From the entries that follow, copy each line containing the word "distance".

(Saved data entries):
------------------------

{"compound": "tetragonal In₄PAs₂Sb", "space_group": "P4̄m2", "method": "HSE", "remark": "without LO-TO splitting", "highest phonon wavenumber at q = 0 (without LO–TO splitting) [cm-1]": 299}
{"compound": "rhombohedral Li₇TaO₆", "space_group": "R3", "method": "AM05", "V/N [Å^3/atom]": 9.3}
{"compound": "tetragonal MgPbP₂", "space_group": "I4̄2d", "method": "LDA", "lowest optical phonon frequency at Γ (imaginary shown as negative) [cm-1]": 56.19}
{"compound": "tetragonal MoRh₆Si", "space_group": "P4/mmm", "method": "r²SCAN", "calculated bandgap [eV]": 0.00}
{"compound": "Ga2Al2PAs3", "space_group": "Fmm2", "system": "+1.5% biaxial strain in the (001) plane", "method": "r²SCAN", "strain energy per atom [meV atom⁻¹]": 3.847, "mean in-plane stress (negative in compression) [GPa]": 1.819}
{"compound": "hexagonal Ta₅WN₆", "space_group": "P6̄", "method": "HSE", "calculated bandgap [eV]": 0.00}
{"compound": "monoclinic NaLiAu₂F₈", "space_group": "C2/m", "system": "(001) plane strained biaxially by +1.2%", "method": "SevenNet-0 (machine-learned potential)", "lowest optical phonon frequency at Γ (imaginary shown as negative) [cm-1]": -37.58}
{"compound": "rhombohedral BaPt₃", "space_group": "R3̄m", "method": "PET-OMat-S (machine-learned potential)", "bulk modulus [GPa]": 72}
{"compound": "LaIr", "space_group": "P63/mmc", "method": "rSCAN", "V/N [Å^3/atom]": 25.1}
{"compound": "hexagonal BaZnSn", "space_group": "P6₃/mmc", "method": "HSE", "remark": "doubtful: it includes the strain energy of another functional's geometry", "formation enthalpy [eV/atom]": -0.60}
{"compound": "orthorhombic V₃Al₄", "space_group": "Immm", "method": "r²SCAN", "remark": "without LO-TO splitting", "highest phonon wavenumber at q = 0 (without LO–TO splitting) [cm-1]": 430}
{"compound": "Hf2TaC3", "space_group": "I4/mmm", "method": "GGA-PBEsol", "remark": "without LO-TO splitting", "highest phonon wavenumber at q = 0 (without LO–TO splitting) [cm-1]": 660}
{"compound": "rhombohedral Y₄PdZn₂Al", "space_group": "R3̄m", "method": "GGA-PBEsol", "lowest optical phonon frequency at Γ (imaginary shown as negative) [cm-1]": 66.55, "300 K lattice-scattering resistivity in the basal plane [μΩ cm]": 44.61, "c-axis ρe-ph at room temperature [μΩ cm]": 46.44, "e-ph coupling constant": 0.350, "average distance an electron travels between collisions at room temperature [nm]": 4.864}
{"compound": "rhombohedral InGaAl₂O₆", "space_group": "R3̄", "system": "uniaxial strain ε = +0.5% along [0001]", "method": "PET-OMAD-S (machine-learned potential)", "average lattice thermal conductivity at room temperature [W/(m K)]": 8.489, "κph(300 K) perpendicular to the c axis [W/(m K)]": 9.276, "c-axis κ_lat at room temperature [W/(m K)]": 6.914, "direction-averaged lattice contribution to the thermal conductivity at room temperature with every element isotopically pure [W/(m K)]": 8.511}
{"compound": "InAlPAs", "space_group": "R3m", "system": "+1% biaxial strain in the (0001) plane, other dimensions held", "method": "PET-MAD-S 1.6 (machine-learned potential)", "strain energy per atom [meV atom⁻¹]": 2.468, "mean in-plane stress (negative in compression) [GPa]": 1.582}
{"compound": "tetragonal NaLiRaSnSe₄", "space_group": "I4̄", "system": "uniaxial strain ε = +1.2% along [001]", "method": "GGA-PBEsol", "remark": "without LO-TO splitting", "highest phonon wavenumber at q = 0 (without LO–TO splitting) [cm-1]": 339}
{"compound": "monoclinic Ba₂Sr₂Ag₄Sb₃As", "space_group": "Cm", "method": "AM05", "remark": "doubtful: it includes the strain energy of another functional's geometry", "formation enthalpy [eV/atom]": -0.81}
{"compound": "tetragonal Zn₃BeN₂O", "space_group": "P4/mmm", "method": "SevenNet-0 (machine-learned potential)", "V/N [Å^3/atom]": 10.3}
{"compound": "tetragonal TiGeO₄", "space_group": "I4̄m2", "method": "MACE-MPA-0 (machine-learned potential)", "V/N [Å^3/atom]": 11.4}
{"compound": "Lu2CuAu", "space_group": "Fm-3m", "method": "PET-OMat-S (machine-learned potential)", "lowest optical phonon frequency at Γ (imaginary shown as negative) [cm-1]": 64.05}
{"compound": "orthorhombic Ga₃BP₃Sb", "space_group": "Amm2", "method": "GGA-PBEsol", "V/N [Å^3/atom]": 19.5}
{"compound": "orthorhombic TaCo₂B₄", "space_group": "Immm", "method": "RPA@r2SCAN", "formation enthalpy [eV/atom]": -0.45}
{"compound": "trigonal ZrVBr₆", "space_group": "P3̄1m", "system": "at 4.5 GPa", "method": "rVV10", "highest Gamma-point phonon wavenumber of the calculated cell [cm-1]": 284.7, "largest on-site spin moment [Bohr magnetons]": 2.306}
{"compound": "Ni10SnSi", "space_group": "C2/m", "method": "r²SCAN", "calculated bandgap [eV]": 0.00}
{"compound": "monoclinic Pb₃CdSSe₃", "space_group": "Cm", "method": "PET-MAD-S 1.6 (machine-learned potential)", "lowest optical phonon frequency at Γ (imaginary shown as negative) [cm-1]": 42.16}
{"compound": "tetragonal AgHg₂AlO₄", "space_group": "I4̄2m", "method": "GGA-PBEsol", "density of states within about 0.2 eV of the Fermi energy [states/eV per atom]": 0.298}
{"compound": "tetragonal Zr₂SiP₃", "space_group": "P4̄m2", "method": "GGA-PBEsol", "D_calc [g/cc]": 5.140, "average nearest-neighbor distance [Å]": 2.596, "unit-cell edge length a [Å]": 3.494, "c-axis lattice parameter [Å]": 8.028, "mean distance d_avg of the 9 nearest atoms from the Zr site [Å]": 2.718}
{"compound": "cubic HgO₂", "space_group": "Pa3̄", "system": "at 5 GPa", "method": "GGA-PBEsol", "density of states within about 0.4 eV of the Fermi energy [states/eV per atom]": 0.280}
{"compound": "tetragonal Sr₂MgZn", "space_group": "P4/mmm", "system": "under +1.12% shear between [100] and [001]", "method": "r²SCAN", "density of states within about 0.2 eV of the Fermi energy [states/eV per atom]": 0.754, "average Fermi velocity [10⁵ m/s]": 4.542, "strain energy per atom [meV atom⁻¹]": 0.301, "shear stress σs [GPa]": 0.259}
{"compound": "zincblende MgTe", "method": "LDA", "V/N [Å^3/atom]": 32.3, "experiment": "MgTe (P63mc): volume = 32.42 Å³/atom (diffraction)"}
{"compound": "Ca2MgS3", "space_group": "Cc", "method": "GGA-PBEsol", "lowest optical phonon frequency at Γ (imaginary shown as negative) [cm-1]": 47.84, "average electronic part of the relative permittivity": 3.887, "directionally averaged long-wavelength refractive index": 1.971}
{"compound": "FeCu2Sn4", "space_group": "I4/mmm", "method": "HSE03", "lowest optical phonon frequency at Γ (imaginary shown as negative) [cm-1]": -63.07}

------------------------

(Response below):
{"compound": "rhombohedral Y₄PdZn₂Al", "space_group": "R3̄m", "method": "GGA-PBEsol", "lowest optical phonon frequency at Γ (imaginary shown as negative) [cm-1]": 66.55, "300 K lattice-scattering resistivity in the basal plane [μΩ cm]": 44.61, "c-axis ρe-ph at room temperature [μΩ cm]": 46.44, "e-ph coupling constant": 0.350, "average distance an electron travels between collisions at room temperature [nm]": 4.864}
{"compound": "tetragonal Zr₂SiP₃", "space_group": "P4̄m2", "method": "GGA-PBEsol", "D_calc [g/cc]": 5.140, "average nearest-neighbor distance [Å]": 2.596, "unit-cell edge length a [Å]": 3.494, "c-axis lattice parameter [Å]": 8.028, "mean distance d_avg of the 9 nearest atoms from the Zr site [Å]": 2.718}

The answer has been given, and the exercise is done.